Getting to Meteora you drive through a flat stretch of country. But then as you approach Kalambaka from Trikala you are rewarded with an extraordinary sight – projections of huge dark grey rock jutting up to the sky in a region that is not mountainous. Meteora is a group of rock pillars (pinnacles) 600 to 900 feet in height crowned by Byzantine Orthodox monasteries built over 600 years ago by hermitic monks.

We bypassed the busy town of Kalambaka where most people stay in favor of the village of Kastraki. We stayed at Hotel Kastraki the first night for 80E and a balcony with views of the rocks. Had a nice meal at the Tavern Ziogos – mousaka, horta and cheese stuffed fried peppers for 21E. Happy Fathers’ Day Bill – thanks for doing all the driving.

June 19 – Exploring the Monasteries

We checked out of Hotel Kastraki after a mediocre breakfast. We decided we could find something just as nice for less than 80euros.

There are typically five monasteries that are open each day and they are a short drive from the village of Kastraki. You can possibly see 3 or 4 in a day if you start early. Each one requires climbing up and down at least 100 to 300 steps. There are strict rules on what you can wear and where you can visit inside each monastery. Each one has spectacular views from their perches on these pinnacles. You wonder what those early monks were thinking when they looked up to those peaks – I can build a complex up there even though I can’t even climb up there!

We got an early start to beat the heat. Our first stop was Agios Nicholas – a small quiet monastery. It’s most interesting feature were the wall frescoes painted by Cretan iconographer Theophanis the Monk.

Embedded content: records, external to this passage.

crystal, space group, system, theory, remark, me* [m_0], expt.
AgC4N3, Ima2, "2D form, 2-layer stack", rVV10, -, 1.86, -
TiIrZnGa, F-43m, -, MS-PBEl, -, 1.65, -
CdSnAt4, P21/m, -, HSE06, -, 0.27, -
Al2Se5, C2/m, "2D form, 4-layer stack", HSE06+D3, -, 0.25, -
NaAg3Al2B2S8, C2, -, EV93, -, 0.36, -
Rb2InBr5, P4/mmm, -, r2SCAN, -, 0.49, -
Sr2ScO3Cl, P4/nmm, -, r2SCAN, -, 0.52, -
1T-HfSe2, P-3m1, "2D form, layer count 1", rev-vdW-DF2, -, 0.32, -
ordered LiBr0.5I0.5, Cm, -, r²SCAN+D3(BJ)-ATM, -, 0.39, -
CdSbAsO5, P-1, -, r2SCAN, -, 1.10, -
Rb2NaLiCu2As2, Pm, -, HSE06, -, 0.33, -
CsHgBiF6, P312, -, PBEsol, doubtful, 6.13, -
Sr5N2Se2, C2/m, -, r²SCAN-L, -, 0.28, -
Li2MnTeO6, C2, -, HISS, -, 2.18, -
Cd5STe3Se, Pm, -, r2SCAN, -, 0.10, -
K2Al2SeSTe2, C2, -, PBEsol+D3(BJ), doubtful: it relaxed to a cell whose proportions differ from the given one's by over 8%, 0.26, -
Fr4NaLi3Te4, I-42m, -, r2SCAN, -, 0.22, -
CdHgV2O6, P1, -, rev-vdW-DF2, doubtful, 0.70, -
WMo2S4Te2, Cm, "2D form, layer count 1", rVV10, -, 0.54, -
SeO3, R-3c, -, mBJ, -, 0.68, -
Na2LaYTe3S, Pm, -, optB88-vdW, -, 0.49, -
LuSbI6, C2, -, SCAN+rVV10, -, 1.38, -
SrCuBiSe3, P21/m, -, BEEF-vdW, -, 0.28, -
InS, R-3m, "2D form, 4-layer stack", r²SCAN+D3(BJ)-ATM+SOC, -, 0.21, -
Ba6MoW3O18, R3, -, r2SCAN, -, 5.16, -
Sr2ScO3F, P4/nmm, -, r²SCAN+D3(BJ)-ATM, -, 0.48, -
HgIn2PbI2Cl2, Cm, -, r2SCAN, -, 0.40, -
HfSn2S4Se2, C2/m, -, HSE12s, -, 0.77, -
Tl2SnF2BrCl3, C2, -, r²SCAN+rVV10, -, 0.75, -
TiP2O6F2, P-3m1, "2D form, 2-layer stack", HISS, -, 1.04, -
HgSe, Pnma, -, LDA, -, 0.26, "HgSe (zinc blende, F-43m): electron mass = 0.03 m_e"
Ba3Sr3BiSb2Cl3, Cm, -, rev-vdW-DF2, doubtful, 0.42, -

Calculated properties

When Al4NPAs2 (Cm) is calculated with GFN1-xTB (tight binding), the modulus of rigidity (Hill average) is 28.12 GPa, the Hill Young's modulus E$_{H}$ is 73.97 GPa, the Poisson's ratio (Hill) is 0.315, the empirically predicted hardness H$_{V}$ is 4.246 GPa, the polycrystalline longitudinal elastic wave velocity v$_{l}$ is 5.618 km s⁻¹ and the S-wave velocity of the polycrystalline material is 2.917 km s⁻¹. We ran GGA-PBEsol on orthorhombic tridymite (SiO2) (C2221) and found that its modulus of rigidity (Hill average) is 25.64 GPa and its Hill Young's modulus E$_{H}$ is 51.90 GPa. As measured, SiO2 (amorphous) has a shear modulus of 30 GPa (quartz fiber) and a Young's modulus of 70 GPa (bulk). We ran PET-MAD-S 1.6 (machine-learned potential) on CuGaAsF (I2$_{1}$2$_{1}$2$_{1}$, No. 24) and found that its modulus of rigidity (Hill average) is 19.35 GPa and its Hill Young's modulus E$_{H}$ is 43.42 GPa. When InScN2 (P4/mmm) is calculated with GGA-PBEsol, the modulus of rigidity (Hill average) is 120.8 GPa, the Hill Young's modulus E$_{H}$ is 300.1 GPa, the elastic stiffness constant C$_{11}$ is 381.5 GPa, the elastic stiffness constant C$_{12}$ is 83.46 GPa and the elastic stiffness constant C$_{13}$ is 127.1 GPa.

Within r2SCAN+rVV10, GeInPt(111) surface [F-43m] is found to have a surface energy of 1.05 J m⁻².

The (10-11) surface of 15R-ZnS [R3m] was studied in r2SCAN+rVV10, where its surface energy equals 0.76 J m⁻².

Within r²SCAN, O4SiSn(112) surface [I-4] is found to have a surface energy of 0.86 J m⁻².

Within r²SCAN, CdPdY4(211) surface [F-43m] is found to have a surface energy of 1.17 J m⁻².

Within r2SCAN+rVV10, MgNa2SnTe4(110) surface [I-42m] (remark: may be polar) is found to have a surface energy of 0.62 J m⁻².

The (110) surface of HoTl [Pm-3m] was studied in r²SCAN, where its surface energy equals 0.84 J m⁻².

MoRu8(411) surface [I4/mmm] was studied in r²SCAN, where its surface energy equals 2.80 J m⁻².

CoSb3Th5(10-10) surface [P6_3/mcm] was studied in r2SCAN+rVV10, where its surface energy equals 1.10 J m⁻².

Within r²SCAN, Co5Ni3(221) surface [Cmmm] is found to have a surface energy of 2.27 J m⁻².

The (010) surface of Zr2TaC2 [C2/c] was studied in r²SCAN, where its surface energy equals 2.56 J m⁻².

Within r²SCAN, AgCdGaTe3(105) surface [I-42d] (remark: perhaps lowered by a distortion) is found to have a surface energy of 0.30 J m⁻².

Within r²SCAN, Al2Ni6Y3(510) surface [Im-3m] (NM calculation) is found to have a surface energy of 1.70 J m⁻².

Within r²SCAN, Sc2SrTe4(100) surface [Pnma] is found to have a surface energy of 0.40 J m⁻².

α-bismuth tantalate(010) surface was studied in r²SCAN (remark: may be polar), where its surface energy equals 1.56 J m⁻².

Within r²SCAN, Ga16Pd3Y4(203) surface [P4/mmm] is found to have a surface energy of 1.05 J m⁻².

Within r2SCAN+rVV10, the (31-2) surface of Cu2ZnSnTe2Se2 [C2] is found to have a surface energy of 0.55 J m⁻².

Ca2PSb3Si2(11-2) surface [C2] was studied in r²SCAN (remark: may be polar), where its surface energy equals 0.57 J m⁻².

Within r²SCAN, the (001) surface of Lu2ZrO5 [P-1] is found to have a surface energy of 1.21 J m⁻².

Within r2SCAN+rVV10, Al2S6Zn3(10-10) surface [R3] is found to have a surface energy of 0.78 J m⁻².

Within r²SCAN, wurtzite gallium nitride(11-20) surface is found to have a surface energy of 1.96 J m⁻².

Within r²SCAN, FeO6Sr2Ta(112) surface [P2_1/c] is found to have a surface energy of 1.27 J m⁻².

Within r2SCAN+rVV10, the (10-1) surface plane of barium disulfide (BaS2) [C2/c] is found to have a surface energy of 0.36 J m⁻².

BiHgNa3(01-12) surface [R3m] was studied in r2SCAN+rVV10 (remark: may be polar), where its surface energy equals 0.40 J m⁻².

Fe3MnTa2(11-22) surface [P6_3/mmc] was studied in r²SCAN, where its surface energy equals 2.79 J m⁻².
Simulation summary

Compound  Symmetry  System  Method  Remark  Result  experiment
tetragonal Ti4Mo3Al9  P4/mmm, tetragonal  Mg dopant on a Ti site (Mg(Ti)) (site 2 of 3), substituted fraction x = 1/8  GGA-PBEsol  -  ΔE_sub 1.04 eV  -
IrCoGa2  P4/mmm  -  r2SCAN+rVV10  -  V/N 12.6 Å³ per atom  -
Cu4Ge2SeS5  P1  -  HSE12s  -  conduction-band effective mass 0.21 m_0  -
tetragonal Hf4Mn2Ir4NiPtAl4  I-42m, tetragonal  -  HSE  -  V/N 15.0 Å³ per atom  -
trigonal La2Pt2SbP  P3m1, trigonal  neutral Sb-on-P antisite defect (Sb(P)), periodic cell with 24 atoms  HSE  -  density of states N(E) averaged over approximately E_F ± 0.4 eV 0.272 states/eV per atom  -
CaAg2ZnF8  C2/m  (010) surface, 10.3 Å film  HSE03  -  work function 7.66 eV  -
monoclinic ZrNb4CrC6  P2/m, monoclinic  neutral Zr-on-Nb antisite defect (Zr(Nb)) (site 2 of 2), periodic cell with 24 atoms  HSE  not the ground state  density of states N(E) averaged over approximately E_F ± 0.4 eV 0.233 states/eV per atom; spin polarization near the Fermi level 6.42 %; net spin magnetic moment per cell 4.777 μ_B; maximum spin magnetic moment on a single atom 2.493 μ_B  -
EuSnF7  P21  (001) surface, 8.1 Å film  PBEsol+SOC  -  net magnetic moment μ 0.66 μB per atom  -
cementite (Fe3C)  -  -  PBEsol+DMFT  -  maximum PM-phase persistent d-shell moment 1.139 μ_B; instantaneous d-shell moment (maximum over sites) 2.087 μ_B; mass enhancement factor 2.451  -
SrSi2-type BaSi2  -  Lu dopant on a Ba site (Lu(Ba)), substituted fraction x = 1/8  GGA-PBEsol  -  calculated gap between the highest occupied and lowest unoccupied levels 0.000 eV  -
rhombohedral Ti3NiS6  R-3, rhombohedral  (11-20) surface, 11.5 Å thick film  r2SCAN+rVV10  -  calculated energy band gap 0.00 eV  bulk Ni0.3333TiS2 (alloy): band gap 0 eV (a metal, no gap)
cubic ZnAl2Se4  Fd-3m, cubic  -  GAM  -  E_form -0.28 eV atom⁻¹  -
trigonal HfSn2S6  P-31m, trigonal  nanosheet, 2L  HISS  -  calculated direct gap E_g,dir 2.389 eV  -
cubic NiZnAs  F-43m, cubic  Co dopant on a Ni site (Co(Ni)), substituted fraction x = 1/8  GGA-PBEsol  -  density of states N(E) averaged over approximately E_F ± 0.4 eV 0.486 states/eV per atom  -
MnFe3  P4/mmm  (110) surface, 5.9 Å film  r²SCAN  doubtful: it includes the strain energy of another functional's geometry  surface formation energy 2.62 J/m^2  -
Zr5Ni2Pt  P-4m2  -  EAM (force field)  -  largest normal-mode wavenumber at the simulation cell's Brillouin-zone center 339.4 cm⁻¹  -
Calculations on a 2D form of SnPb2Ge3Se6 with PBEsol yield a ΔE_mix vs. isostructural 2D SnGeSe2 and 2D PbGeSe2 of -0.062 meV/atom.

First-principles data

Crystal & Space group & Theory & Remark & Largest atomic magnetic moment [μB] & Magnetization [T] \\
\hline
FeNi₂NaO₆ & P1 & r²SCAN & the magnetic order is undecided & 3.80 & 0.00 \\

Ti4MoN4 [I4/m]; DFT-PBEsol; bulk resistivity at room temperature 26.2 μΩ·cm
ordered Mg1.5Hg0.5Au [P4/mmm]; DFT-r2SCAN; bulk resistivity at room temperature 7.2 μΩ·cm
YPt8P2 (yttrium platinum phosphide) [C2/m]; DFT-r2SCAN; bulk resistivity at room temperature 33.3 μΩ·cm
Mg3Ag3Ga8 [Immm]; DFT-r2SCAN; bulk resistivity at room temperature 17.9 μΩ·cm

1. ZrPtSe2Te2 (P3m1), P substituting for Se (next to 3 Zr), 1 in 8: vdW-DF-C09 average DOS within approximately ±0.4 eV of the Fermi level 0.213 states/eV per atom
2. MgCd4Se2Te3(11-20) surface (R3m), t_film = 4.5 Å: LDA γ_surf 0.4 J m⁻²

DFT results

## a regular Si-Si bond near the interface of Si4O5N2 on Si(001), 1.0 Å into the Si from interface 1, total charge 0, reaction: Si-Si + H2 → Si-H + H-Si
r2SCAN + transition-state theory with a kT/h prefactor results
remark: one path at one site in one model; not checked against measurements
log10(k_f/s⁻¹) with zero-point energy correction at 125 °C: -14.0
log10(k_f/s⁻¹) with zero-point energy correction at 400 °C: -2.8
zero-point-corrected log10 of the reverse reaction rate in s⁻¹ at 125 °C: -6.9
zero-point-corrected log10 of the reverse reaction rate in s⁻¹ at 400 °C: 1.4

## P-3m1 Pt2Al3(01-12) with one adsorbed O atom per cell, lateral cell area of 151 Å²
r²SCAN results
remark: not checked against measurements
fraction of reflected electrons with conserved in-plane wavevector: 0.87
interband share of electron reflection: 0.46

## bare Si(100), with buckled dimers (p(2×2)), surface Si atom (bonded to 3 Si, and to Cl of the adsorbate; 0.3 Å below the adsorbate-free surface's top heavy atom) beside the adsorbed product of the step MoO2Cl2 → MoO2Cl* + Cl*, coverage 0.85 per nm²
r2SCAN ΔSCF on r2SCAN+rVV10 geometries results
remark: its lab check passed, but had no case like this; the product may have lower forms
Si 2p3/2 CLS in the initial-state approximation, relative to the substrate peak: 0.65 eV

## α-GeSe, Si substituting for Se (Si_Se), Δμ_i = 0 for all elements, relative to the elemental phases
rev-vdW-DF2 with HSE06 band edges results
remark: not checked against measurements
defect formation energy at mid-gap: 2.23 eV
most stable charge state with the Fermi level at midgap: -2 e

Formula & Symmetry & Case & Method & Result \\
\hline
Pt$_{3}$Pd & P6$_{3}$/mmc & (0001) slab, 4.6 Å slab & r2SCAN & density of states within about 0.2 eV of the Fermi energy 1.760 states/eV per atom \\
Nb (niobium) & - & slab model of the (001) surface, about 14 Å thick, with titanium in place of the outermost niobium & HSE06 & density of states within about 0.2 eV of the Fermi energy 0.691 states/eV per atom; spin polarization ratio near the Fermi energy 5.41 %; largest single-site spin moment (m$_{max}$) 1.347 μ_B \\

We ran DFT (PBEsol) on a 2D form of ordered Mg0.5Cd0.5I2 and found that its ionization potential is 6.28 eV. We ran PBE0@PBE on the (001) surface of cotunnite-type ZrO2 (space group Pnma) (9.7 Å film) and found that its ionization potential is 9.06 eV. We ran HSE06@PBE on the (11-20) Ga2AlP2As surface (space group P3m1) (3.9 Å film) and found that its ionization potential is 6.08 eV. When a 2D form of InGa2Te3 is calculated with DFT (PBE), the ionization potential is 5.30 eV.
DFT results

Compound; Space group; Theory; ΔE_f [eV atom⁻¹]; measured
Y5AsTe5; C2/m; r²SCAN+rVV10; -1.70; -
UVSe3; Pnma; DFT-r2SCAN; -1.41; -
RhIr2Cu; P4mm; DFT-r2SCAN; 0.03; -
V2ReSi; Ama2; DFT-r2SCAN; -0.59; -
SrPd2InSn; P4/nmm; DFT-r2SCAN; -0.73; -
YSc2Pt2In3; Amm2; DFT-r2SCAN; -0.95; -
RbPbAlTe3; Cmcm; r²SCAN+rVV10; -0.77; -
PCl5; P4/n; r²SCAN+rVV10; -0.82; formation enthalpy -443.5 kJ/mol (298 K)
DFT results

| Crystal | Symmetry | System | Functional | Calculated band gap [eV] |
|---|---|---|---|---|
| MgLa₂PtO₆ | P2₁/c, monoclinic | - | DFT-PBEsol | 2.18 |
| Au₂Cu₈Si | C2/m, monoclinic | (100) slab, t_film = 12.7 Å | HISS | 0.00 |
| Y2C | - | (10-11) film, about 9 Å thick, with Sc for the outermost Y | DFT-HSE06 | 0.00 |
| K2NaNbSe4 | - | (100) film, about 12 Å thick (on the ordered crystal's own axes), with S for the outermost Se | HISS+SOC | 2.90 |
| Ta3VN4 | P-6m2 | (11-20) surface, 4.3 Å film | r2SCAN+D3(BJ) | 0.00 |
| La2NiGaSi2 | Imm2 | (010) surface, 8.4 Å film | DFT-r2SCAN | 0.00 |
| MoCoNi₂Si₅ | I4̄m2, tetragonal | (100) slab, t_film = 3.8 Å | HISS | 0.00 |
| W₂Al | P3̄m1, trigonal | (112̄0) slab, t_film = 8.9 Å | DFT-HSE06 | 0.00 |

tetragonal Li5Ni2O2F5 (I4/mmm, no. 139) | r2SCAN+U | volume: 8.5 Å³/atom
BiMn6O8(PO4) (F-43m) | DFT (r2SCAN) | volume: 11.3 Å³/atom
LaPdAuInSb (P4/nmm) | DFT (r2SCAN) | volume: 23.4 Å³/atom
Li2TeO3 (Cc) | r2SCANh | volume: 12.5 Å³/atom; vs experiment: Li2TeO3 (C2/m): volume = 27.53 Å³/atom (diffraction)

DFT results

We ran DFT-r2SCAN on a neutral vacant Sc site (VSc) in trigonal ScInAlN3 (P-3m1, #164) (supercell of 48 atoms) and found that its net spin moment of the cell is 3 μB and its largest spin moment on one atom is 0.445 μB.

We ran WC on the hexagonal CsZrBr3 (10-10) surface (P63/mmc, #194) (6.9 Å thin film) and found that its work function is 2.38 eV.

According to HSE, Bi1 F6 K2 (P$\bar{3}$m1, no. 164) has an atomic volume of 17.2 A^3/atom.

At the WC level, D022 MoNi$_3$ shows an atomic volume of 11.4 A^3/atom. In experiments on MoNi3 (Pmmn), the volume is 11.90 Å³/atom (diffraction).

According to r²SCAN, Ru2 V1 Zn1 (P4/mmm, no. 123) (at 16 GPa) has an atomic volume of 12.5 A^3/atom.

At the PET-MAD-S 1.6 (machine-learned potential) level, strontium hexafluorogermanate (Fm$\bar{3}$m, no. 225) shows an atomic volume of 18.7 A^3/atom.

At the OFR2 level, NbNi2In (P4/mmm) shows an atomic volume of 14.8 A^3/atom.

At the r2SCAN+D3(BJ) level, 3R-indium zinc sulfide (+1% biaxial strain in the (0001) plane) shows an atomic volume of 22.9 A^3/atom. When unstrained ZnIn2S4 (R3m) is measured, the volume is 22.65 Å³/atom (diffraction).

According to r²SCAN, magnesium carbodiimide (R$\bar{3}$m, no. 166) (-1% uniaxial strain along [0001]) has an atomic volume of 10.8 A^3/atom.

At the GGA-PBEsol level, O5 Sc2 Sn1 (Cmc2$_1$, no. 36) shows an atomic volume of 11.7 A^3/atom.

According to SevenNet-0+D3(BJ) (machine-learned potential), Ag1 Ba1 Sb1 (P6$_3$/mmc, no. 194) has an atomic volume of 30.9 A^3/atom. Measurements on it find a volume of 30.99 Å³/atom (diffraction).

According to r²SCAN, Ni1 P1 W1 (P$\bar{6}$2m, no. 189) has an atomic volume of 12.2 A^3/atom.

At the r²SCAN level, B1 Ga3 N1 Sb3 (Amm2, no. 38) shows an atomic volume of 21.2 A^3/atom.

According to MACE-MPA-0 (machine-learned potential), Ge1 Sc2 Zn3 (R$\bar{3}$m, no. 166) has an atomic volume of 16.9 A^3/atom.

According to HISS+SOC, Ti6PdSb2 (P-62m) has an atomic volume of 17.6 A^3/atom.

At the r²SCAN level, Hf2CN (I41/amd) shows an atomic volume of 12.0 A^3/atom.

According to r2SCAN+SOC, Ca1 Cu2 Pb2 Sc1 (P$\bar{3}$m1, no. 164) (+1.5% biaxial strain in the (0001) plane) has an atomic volume of 22.2 A^3/atom.

According to HSE, Au1 Ca1 (Cmcm, no. 63) has an atomic volume of 25.9 A^3/atom.

According to r²SCAN, beta-gallia has an atomic volume of 10.6 A^3/atom. When it is measured, the volume is 10.44 Å³/atom (273 K, diffraction).

At the PET-OMat-S (machine-learned potential) level, Ba1 Nb2 O6 Sr1 (Fm$\bar{3}$m, no. 225) (at 10 GPa) shows an atomic volume of 13.3 A^3/atom.

At the r2SCAN+rVV10 level, Hg4 S3 Se1 (Cm, no. 8) shows an atomic volume of 26.4 A^3/atom.

At the GGA-PBEsol level, Al1 Pd2 Y3 (P4/mmm, no. 123) shows an atomic volume of 21.5 A^3/atom.

At the vdW-DF3-opt2 level, HfZr2S3Se3 (P3m1) shows an atomic volume of 23.6 A^3/atom.

At the HISS+SOC level, Au1 Cu1 Sn1 (P4$_2$/mmc, no. 131) shows an atomic volume of 19.1 A^3/atom.

According to OFR2, B3 C1 Mo6 (Amm2, no. 38) (-1% biaxial strain in the (001) plane) has an atomic volume of 11.1 A^3/atom.

At the HSE level, Nb1 Rh1 (P4/mmm, no. 123) shows an atomic volume of 15.4 A^3/atom. As measured, it has a volume of 15.38 Å³/atom (diffraction).

At the MS-B86bl level, Hg2 Sn1 Te4 Zn1 (P$\bar{4}$m2, no. 115) shows an atomic volume of 36.1 A^3/atom.

According to GGA-PBEsol, Ag1 Ca2 Ga1 Se4 (I$\bar{4}$2m, no. 121) has an atomic volume of 29.1 A^3/atom.

According to MACE-MPA-0 (machine-learned potential), Nb1 Ru4 Ti2 W1 (P4/mmm, no. 123) has an atomic volume of 15.0 A^3/atom.

According to BLYP, Nb2 Ta1 (Cmcm, no. 63) has an atomic volume of 18.8 A^3/atom.

At the GGA-PBEsol level, orthorhombic calcium metagermanate perovskite (+1% uniaxial strain along [001]) shows an atomic volume of 10.4 A^3/atom. In the lab, unstrained CaGeO3 (Pnma) shows a volume of 10.32 Å³/atom (diffraction).

According to BEEF-vdW, MgZn2SSe2 (I-4m2) (+2% biaxial strain in the (100) plane) has an atomic volume of 24.4 A^3/atom.

At the GGA-PBEsol level, NaLiZnSe2 (Cm) shows an atomic volume of 20.6 A^3/atom.

According to HSE, Au1 In2 Sc3 (P4/mmm, no. 123) has an atomic volume of 21.5 A^3/atom.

Our second stop was Vaarlam named after its founding monk. The Holy Monastery of Varlaam is the second largest monastery in the Metéora complex. It was built in 1541 and embellished in 1548. The church was beautiful but a guide was talking very loud in French to multiple groups right in the middle of the church. That was annoying so we moved on. The exterior had nice views and inside there was a museum which showed the history of the monastery on a timeline of Greek history.  I learned something new – about neomartyrs in a colorful exhibit of modern icons. These were saints killed during the Ottoman empire.

Virtual tour of the outside: https://www.360cities.net/image/meteora_holy_monastery_varlaam

The crowds were getting too much for us by 11am so we left to find a Wind store to get more data on my SIM card and we needed to find a place to do laundry and a hotel. We were successful on all three tasks. Laundry drop off at King Hotel. 8 euros and ready in four hours. Cute guest house in upper old village of Kastraki called Archontiki Mesohori (village center).

After a rest we took off (too late) to see the Megalo Meteora monastery, the best and biggest one. We got there a half hour before closing so we didn’t get to see much. We were just getting started in the Folklore Museum when they turned off the lights. We droved another 5KM up the mountain following signs for Eagles Nest Taverna in Vlachavas. It wasn’t much of a town but the Taverna had some great views down the valley.

The highlight of our evening was a walk up to a little artist studio near our hotel. We saw this sign and it intrigued us.

We found the icongrapher, Dimitris, hard at work in his little studio. He told us his family has been iconographers for several generations. He showed us his collection of family antique icons and described the process of creating an icon. His family’s home had been bombed at the end of World War II and all they had from the original buildings was his studio. We bought a St. George icon for George. Since we didn’t have enough cash he let us take the icon home with us and we made plans to meet at 10pm to give him his money.